The kiwi fell to 73.82 US cents at 5pm in Wellington from 74.72 cents on Friday in New York last week. It traded at 73.28 cents at 8am and 73.34 cents yesterday. The trade-weighted index rose to 76.30 from 75.94 yesterday, and is heading for a 0.4 percent weekly decline.

A BusinessDesk survey of 12 advisers on Monday predicted the kiwi would trade between 72.75 US cents and 76.70 cents this week. Seven said it would drop, one predicted it would rise, while four expected it to stay largely unchanged. 

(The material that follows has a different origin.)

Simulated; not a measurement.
{"formula": "W2Ga3Al4", "space_group": "C2/m", "property": "optical response and colour of a metal", "method": {"name": "r²SCAN", "program": "dft", "known_error": "In our tests on 21 metals, its reflectance near 633 nm missed the measured one by 4 percentage points in the median, but by 19 to 28 in copper, TiN and AuAl₂, and in an earlier test by 38 in VN."}, "notes": ["The spectrum is that of independent particles, without local fields or spin–orbit coupling. The free electrons' damping isn't calculated, but taken as 0.1 eV. The transitions between bands are smeared by 0.1 eV, and their lifetimes, which would smooth peaks and dips, are left out.", "A reflectance is a flat surface's at normal incidence, and the colour is that of its mirror reflection in daylight. They and ε are means over polarisations. The film is free-standing and has that mean ε, and the sunlight is AM1.5G. The sphere is far smaller than the wavelength, and a value for a range is a mean over photon energy.", "The lowest plasmon is taken as the first energy at which ε₁ rises through zero with an ε₂ under 2, or under 5 if that zero is sharp. The strongest peak of energy loss can lie far higher. Over 8 eV ε₁ often grazes zero, so the plasmon can be many eV wide, and another zero could have counted. Its energy hasn't been tested against measurement."], "values": {"unscreened_plasma_energy_of_free_electrons_eV": 3.13, "least_unscreened_plasma_energy_over_polarisations_eV": 2.93, "polarisation_of_plasmon_and_onset": "in the direction in which the crystal conducts best", "lowest_plasmon_eV": 18.0, "interband_onset_eV": null, "reflectance_percent": {"450 nm": 51, "550 nm": 49, "633 nm": 48, "650 nm": 48}, "permittivity_at_633_nm": {"ε1": 15, "ε2": 20}, "interband_ε2": {"0.5 eV": 22, "0.75 eV": 20, "1 eV": 20, "1.25 eV": 20, "1.5 eV": 21, "2 eV": 20, "3 eV": 24, "5 eV": 19}, "colour_CIELAB": {"L*": 75, "a*": 0, "b*": -2, "C*": 3}, "sunlight_absorbed_by_an_opaque_piece_percent": 50, "daylight_through_a_10_nm_film_percent": 20, "width_of_hyperbolic_range_eV": 0.0, "absorption_of_a_small_sphere_in_water_um2_per_um3": {"400 to 700 nm": 6.9, "700 to 1350 nm": 3.7}, "mean_interband_ε2_from_800_to_2500_nm": 20}, "structure": {"cell": {"a": 9.186, "b": 3.639, "c": 8.677, "beta": 111.15}, "sites": [["W", "4i", 0.348, 0, 0.7908], ["Ga", "2a", 0, 0, 0], ["Ga", "4i", 0.3289, 0, 0.4532], ["Al", "4i", 0.0154, 0, 0.6721], ["Al", "4i", 0.3274, 0, 0.1116]], "relaxed_in": "r²SCAN", "starting_structure": "a calculated one from the Alexandria database"}, "ground_state": {"method": "r²SCAN", "program": "dft", "energy_above_hull_meV_per_atom": 98, "magnetic_order": "none"}, "notes_on_the_results": {"notes": ["The free electrons' plasma energy is 3.13 eV (3.3 along b, 3.1 at 9° from c and 2.9 nearly perpendicular to the bc plane). The plasmon is given for light polarised in the direction in which the crystal conducts best. That polarisation's ε₁ first rises through zero at 0.64 eV, but with an ε₂ of 18 that is too damped to count as a plasmon. The lowest zero that is sharp, or has little loss, is the plasmon at 18.00 eV.", "Up to 8 eV, the mean ε₂ of the transitions between bands has a local peak of 26 at 3.6 eV. For light polarised in the direction in which the crystal conducts best, the ε₂ of the transitions between bands is already over 1 at 0.3 eV, the lowest energy that is looked at, so no onset is given. A clear window, in which it stays under 1 just above the plasmon, is looked for only where the plasmon lies under 5 eV.", "At 633 nm, by axis, ε is 9.8 + 17i along c, 17 + 14i along b and 19 + 28i perpendicular to the bc plane. Depending on the polarisation, the reflectance runs from 45 to 55%, a contrast of 10 points.", "The absorption of a small sphere of it in water has no strong, clear peak between 0.5 and 5 eV, but rises to 29 μm² per μm³ by 5 eV. The sphere's plasmon needs ε₁ near −3.5 and a small ε₂.", "From 3.57 eV to 4.48 eV, ε₁ is negative for one polarisation and positive for another, and that is the widest of several such stretches. But to count as hyperbolic it has to be larger in size than ε₂ in both, and no such range is 0.05 eV wide. Within that stretch it comes nearest at 3.99 eV, where ε is −3.2 + 22i nearly perpendicular to the bc plane and 3.9 + 28i at 9° from c."]}, "run_times": {"this_property": ["r²SCAN single point with independent-particle optics (9 atoms, 480 k-points, 240-point k-mesh for the optics, 93 bands, k·p interpolation between the k-points): 1.9 min on 4 vCPUs (Intel Xeon)."]}}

Traders are pricing in a 45 percent chance the Reserve Bank will cut the 3.5 percent official cash rate by a quarter-point when it reviews monetary policy next month, according to the Overnight Index Swap curve. Efforts to cool Auckland's housing market through loan restrictions on property investors and steps to tax capital gains on speculation more thoroughly are seen as giving governor Graeme Wheeler greater scope to provide more stimulus to the economy, which is showing signs of slowing down, and drag up persistently low inflation.

At the same time, investors have been trying to gauge the strength of the US economy after a weak first quarter, and what bearing that will have on the Federal Reserve's decision to starting raising interest rates. The Fed has been running extraordinarily loose policy with the fed funds rate at zero-to-0.25 percent since the global financial crisis, and has been making noises about moving to a more normal setting since it wrapped up a money printing programme last year.

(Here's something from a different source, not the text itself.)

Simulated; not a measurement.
{"series": "Adsorption of InMe3 on monoclinic HfO₂(001)", "what_changes": "how the surface is ended", "about": "These values are gathered from the members' own records, and the series may have further members that aren't given here. A pair of members is compared in the methods that have both. The methods disagree on it if two put it in opposite orders, each by more than any stated margin, and it's otherwise too close to tell if one is within that margin. Signs are counted likewise. A percentage is null where the mean size is within the margin. Agreement between methods doesn't show that they're right.", "quantities": [{"quantity": "adsorption energy, in eV", "methods_and_checks": ["Plane-wave PAW DFT, with one adsorbate in a periodic slab's cell. A learned potential proposed the poses, r²SCAN+rVV10 relaxed the best, and the other functionals took its lowest structure, which they relaxed again on metals and left as it was elsewhere, so another form may be lower in them. Each value is for the lowest structure found in which the adsorbate stays whole, counted from the clean slab and the free adsorbate, and is negative for binding. A member that reacted in every start has no such value, and is missing. Reactions weren't searched for and no barrier was calculated, so a member with no remark on a lower product may be only metastable too. Members can also differ in their cell, as each one's coverage shows, and unlike surfaces in their slab's thickness and in how fully they're ended."], "members": [{"member": "bare monoclinic HfO₂(001)", "note": "0.9 per nm²; C bonded to the surface's Hf at 2.38 Å; counted from a metastable form of the clean slab; its class is unchecked against measurements", "r²SCAN+rVV10": -1.69, "rev-vdW-DF2": -1.3, "RPBE-D3": -1.18, "HSE06-D3": -1.74, "ωB97M-V": -1.69}, {"member": "fluorinated monoclinic HfO₂(001), with 7.6 bridging F per nm²", "note": "0.9 per nm²; C bonded to the surface's Hf at 2.46 Å; counted from a metastable form of the clean slab; its class is unchecked against measurements", "r²SCAN+rVV10": -1.23, "rev-vdW-DF2": -0.88, "RPBE-D3": -0.74, "HSE06-D3": -1.25, "ωB97M-V": -1.24}, {"member": "aminated monoclinic HfO₂(001), with 3.8 bridging NH₂ and 3.8 bridging OH per nm²", "note": "0.9 per nm²; In bonded to the surface's O at 2.32 Å; counted from a metastable form of the clean slab; its class is unchecked against measurements", "r²SCAN+rVV10": -1.17, "rev-vdW-DF2": -0.87, "RPBE-D3": -0.94, "HSE06-D3": -1.27, "ωB97M-V": -1.22}, {"member": "hydroxylated monoclinic HfO₂(001), with 7.6 bridging OH per nm²", "note": "0.9 per nm²; In bonded to the surface's O at 2.29 Å; its class is unchecked against measurements", "r²SCAN+rVV10": -1.22, "rev-vdW-DF2": -0.9, "RPBE-D3": -0.87, "HSE06-D3": -1.28, "ωB97M-V": -1.24}], "agreement": {"margin": 0.05, "all methods": {"on_each_member's_sign": {"agree": 4, "disagree": 0}, "on_each_pair's_order": {"agree": 3, "disagree": 1, "too_close_to_tell": 2}}, "rev-vdW-DF2 against r²SCAN+rVV10": {"on_each_member's_sign": {"agree": 4, "disagree": 0}, "on_each_pair's_order": {"agree": 3, "disagree": 0, "too_close_to_tell": 3}, "mean_difference": 0.34, "mean_absolute_difference_as_percent_of_the_mean_size": 25.6, "mean_absolute_difference_in_changes_between_members_as_percent_of_their_mean_size": 19.1}, "RPBE-D3 against r²SCAN+rVV10": {"on_each_member's_sign": {"agree": 4, "disagree": 0}, "on_each_pair's_order": {"agree": 3, "disagree": 1, "too_close_to_tell": 2}, "mean_difference": 0.395, "mean_absolute_difference_as_percent_of_the_mean_size": 29.8, "mean_absolute_difference_in_changes_between_members_as_percent_of_their_mean_size": 62.4}, "HSE06-D3 against r²SCAN+rVV10": {"on_each_member's_sign": {"agree": 4, "disagree": 0}, "on_each_pair's_order": {"agree": 3, "disagree": 0, "too_close_to_tell": 3}, "mean_difference": -0.0575, "mean_absolute_difference_as_percent_of_the_mean_size": 4.3, "mean_absolute_difference_in_changes_between_members_as_percent_of_their_mean_size": 15.9}, "ωB97M-V against r²SCAN+rVV10": {"on_each_member's_sign": {"agree": 4, "disagree": 0}, "on_each_pair's_order": {"agree": 3, "disagree": 0, "too_close_to_tell": 3}, "mean_difference": -0.02, "mean_absolute_difference_as_percent_of_the_mean_size": 1.5, "mean_absolute_difference_in_changes_between_members_as_percent_of_their_mean_size": 10.2}}}]}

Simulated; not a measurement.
{"formula": "Pa2O4Se", "space_group": "R-3m", "property": "orbital make-up of the electronic states", "method": {"name": "r²SCAN, with Löwdin's projections of the states", "program": "our DFT code", "known_error": "In our tests on 61 crystals, our DFT code and VASP agreed within 0.05 eV on a centre and 1 point on a share nine times in ten, but another choice of orbitals often changes a share by 10 to 60% of itself, and typically moves a centre by 0.1 eV, or by 0.3 for an early metal's d and 0.7 for a metal's p."}, "notes": ["Our DFT code projects the states on free atoms' orbitals, made orthogonal by Löwdin's method, and our own script averages over energy, so counts and shares are approximate.", "A shell's centre is the mean energy of the middle 80% of its filled states, over all its element's atoms, and its marks are the means around their 10% and 90% points. Its count includes its share of the bonds, so a formally empty shell has one too.", "What a shell has below the lowest energy that is counted, as in the 2s bands of N, O and F, is left out, so its count can be short.", "Energies are from the valence-band top, and states are counted down to −12 eV. A shell may have gaps between its marks, so its centre is a mean and needn't be a level. Weight in a distant band can pull a mark far out, and the centre too.", "In reality the 5f states of Pa are much changed by spin–orbit coupling and by correlation, which are left out, so their figures are only a rough guide.", "The shares of the highest filled and the lowest empty state are means over any states that are degenerate with them. Those within 0.3 eV can differ, since a flatter band nearby can outweigh that state.", "The rest of the states lies in shells that aren't named, such as most elements' outer s, or in no orbital, as between the atoms. Most metals' empty p shells aren't projected on, so their neighbours' counts and shares take in part of that weight.", "The d shell of Pa is wide enough to take in part of the neighbours' states, so its weight in the filled states can be too high.", "These states are calculated without spin–orbit coupling, which would split Se 4p.", "The remaining notes are on the crystal's structure and ground state.", "Few compounds of Pa have been made, so a missing competing phase is likelier than usual.", "Where empty 5f levels set the gap, that in r²SCAN can be far narrower than a hybrid functional's, and we haven't tested it against measurement.", "With spin–orbit coupling a gap in r²SCAN is usually too narrow, so it needn't be nearer the real one than the gap without."], "structure": {"cell": {"a": 3.871, "c": 23.098}, "sites": [["Pa", "6c", 0, 0, 0.2344], ["O", "6c", 0, 0, 0.1392], ["O", "6c", 0, 0, 0.4256], ["Se", "3a", 0, 0, 0]], "relaxed_in": "r²SCAN", "starting_structure": "a calculated one from the Alexandria database"}, "values": {"filled_shells": {"Pa 6d": {"electrons_per_atom": 1.6, "centre_eV": -5.02, "lower_mark_eV": -6.6, "upper_mark_eV": -2.0}, "Pa 5f": {"electrons_per_atom": 1.5, "centre_eV": -3.58, "lower_mark_eV": -5.7, "upper_mark_eV": -1.4}, "O 2p": {"electrons_per_atom": 4.5, "centre_eV": -4.36, "lower_mark_eV": -6.3, "upper_mark_eV": -2.5}, "Se 4p": {"electrons_per_atom": 4.4, "centre_eV": -1.73, "lower_mark_eV": -4.1, "upper_mark_eV": -0.7}}, "shares_within_0.3_eV_of_the_valence_band_top_percent": {"Se 4p": 70, "O 2p": 13, "Pa 5f": 9, "Pa 6d": 5, "the rest": 2}, "shares_within_0.3_eV_of_the_conduction_band_bottom_percent": {"Pa 5f": 95, "Pa 6d": 2, "O 2p": 1, "Se 4p": 1, "the rest": 1}, "shares_of_the_highest_filled_state_percent": {"Se 4p": 70, "O 2p": 14, "Pa 5f": 13, "Pa 6d": 2, "the rest": 2}, "shares_of_the_lowest_empty_state_percent": {"Pa 5f": 97, "Pa 6d": 1, "Se 4p": 1, "the rest": 1}}, "ground_state": {"method": "r²SCAN", "program": "our DFT code", "energy_above_hull_meV_per_atom": 0, "magnetic_order": "none"}, "run_times": {"this_property": ["Our DFT code, r²SCAN single point with density of states (7 atoms, 9×9×9 k-mesh, 17×17×17 k-mesh for the density of states): 28 s on 16 vCPUs (Intel Xeon)."]}}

"Expectations around a rate cut in New Zealand in June/July has slipped away, and the market seems to be split more 50/50 on a June rate cut," said Martin Rudings, senior dealer foreign exchange at OMF in Wellington. "Today there was a noticeable buyer in the market and the sales looked like they were out of New Zealand."

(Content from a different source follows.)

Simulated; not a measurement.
{"formula": "La2Rh3AlSi4", "space_group": "P-4m2", "property": "optical response and colour of a metal", "method": {"name": "r²SCAN", "program": "dft", "known_error": "In our tests on 21 metals, its reflectance near 633 nm missed the measured one by 4 percentage points in the median, but by 19 to 28 in copper, TiN and AuAl₂, and in an earlier test by 38 in VN."}, "notes": ["The spectrum is that of independent particles, without local fields or spin–orbit coupling. The free electrons' damping isn't calculated, but taken as 0.1 eV. The transitions between bands are smeared by 0.1 eV, and their lifetimes, which would smooth peaks and dips, are left out.", "A reflectance is a flat surface's at normal incidence, and the colour is that of its mirror reflection in daylight. They and ε are means over polarisations. The film is free-standing and has that mean ε, and the sunlight is AM1.5G. The sphere is far smaller than the wavelength, and a value for a range is a mean over photon energy.", "r²SCAN misplaces the f levels of La, so the transitions from or to them are unreliable.", "The lowest plasmon is taken as the first energy at which ε₁ rises through zero with an ε₂ under 2, or under 5 if that zero is sharp. The strongest peak of energy loss can lie far higher. Over 8 eV ε₁ often grazes zero, so the plasmon can be many eV wide, and another zero could have counted. Its energy hasn't been tested against measurement."], "values": {"unscreened_plasma_energy_of_free_electrons_eV": 4.13, "least_unscreened_plasma_energy_over_polarisations_eV": 2.43, "polarisation_of_plasmon_and_onset": "across c", "lowest_plasmon_eV": 15.71, "interband_onset_eV": null, "reflectance_percent": {"450 nm": 44, "550 nm": 45, "633 nm": 45, "650 nm": 48}, "permittivity_at_633_nm": {"ε1": -0.69, "ε2": 11}, "interband_ε2": {"0.5 eV": 62, "0.75 eV": 39, "1 eV": 30, "1.25 eV": 27, "1.5 eV": 20, "2 eV": 11, "3 eV": 11, "5 eV": 9.0}, "plasmonic_quality_−ε1/ε2_at_633_nm": 0.06, "colour_CIELAB": {"L*": 73, "a*": -1, "b*": 2, "C*": 2}, "sunlight_absorbed_by_an_opaque_piece_percent": 44, "daylight_through_a_10_nm_film_percent": 34, "width_of_hyperbolic_range_eV": 0.0, "absorption_of_a_small_sphere_in_water_um2_per_um3": {"400 to 700 nm": 19, "700 to 1350 nm": 6.6}, "mean_interband_ε2_from_800_to_2500_nm": 33}, "structure": {"cell": {"a": 4.19, "c": 10.227}, "sites": [["La", "2g", 0, 0.5, 0.2579], ["Rh", "1a", 0, 0, 0], ["Rh", "2g", 0, 0.5, 0.619], ["Al", "1b", 0.5, 0.5, 0], ["Si", "1c", 0.5, 0.5, 0.5], ["Si", "1d", 0, 0, 0.5], ["Si", "2g", 0, 0.5, 0.8585]], "relaxed_in": "r²SCAN", "starting_structure": "a calculated one from the Alexandria database"}, "ground_state": {"method": "r²SCAN", "program": "dft", "energy_above_hull_meV_per_atom": 70, "magnetic_order": "none"}, "notes_on_the_results": {"notes": ["The free electrons' plasma energy is 4.13 eV (4.8 across c and 2.4 along c). The plasmon is given for light polarised across c, where the crystal conducts best. That polarisation's ε₁ first rises through zero at 1.93 eV, but with an ε₂ of 10 that is too damped to count as a plasmon. The lowest zero that is sharp, or has little loss, is the plasmon at 15.71 eV.", "For light polarised across c, the ε₂ of the transitions between bands is already over 1 at 0.3 eV, the lowest energy that is looked at, so no onset is given. A clear window, in which it stays under 1 just above the plasmon, is looked for only where the plasmon lies under 5 eV.", "At 633 nm, by axis, ε is 0.72 + 10i across c and −3.5 + 13i along c. Depending on the polarisation, it reflects 42% across c and 53% along c, a contrast of 11 points.", "The absorption of a small sphere of it in water has no strong, clear peak between 0.5 and 5 eV, but rises to 49 μm² per μm³ by 5 eV. The sphere's plasmon needs ε₁ near −3.5 and a small ε₂.", "From 0.73 eV to 1.22 eV, ε₁ is negative for one polarisation and positive for another, and that is the widest of several such stretches. But to count as hyperbolic it has to be larger in size than ε₂ in both, and no such range is 0.05 eV wide. Within that stretch it comes nearest at 1.00 eV, where ε is −22 + 28i across c and 14 + 37i along c."]}, "run_times": {"this_property": ["r²SCAN single point with independent-particle optics (10 atoms, 384 k-points, 192-point k-mesh for the optics, 141 bands, k·p interpolation between the k-points): 93 s on 4 vCPUs (AMD EPYC)."]}}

New Zealand's two-year swap rate increased to 3.37 percent at 5pm in Wellington from 3.36 percent yesterday, and the 10-year swap rate advanced to 3.98 percent from 3.97 percent.

Rudings said moves by the Chinese government to fund Brazilian infrastructure and give it a new iron ore supplier weighed on the Australian dollar, and drove up the kiwi dollar against its trans-Tasman counterpart.

The kiwi rose to 93.20 Australian cents at 5pm in Wellington from 92.73 cents yesterday. It gained to 4.5737 Chinese yuan from 4.5483 yuan.

The local currency was little changed at 47.12 British pence from 47.14 pence yesterday having touched a four-year low against the sterling after UK retail sales data beat expectations. It rose to 89.20 yen from 88.79 yen yesterday after the Bank of Japan maintained its quantitative easing programme, and said it was more optimistic about the strength of the world's third-biggest economy.

The kiwi advanced to 66.27 euro cents from 65.92 cents yesterday.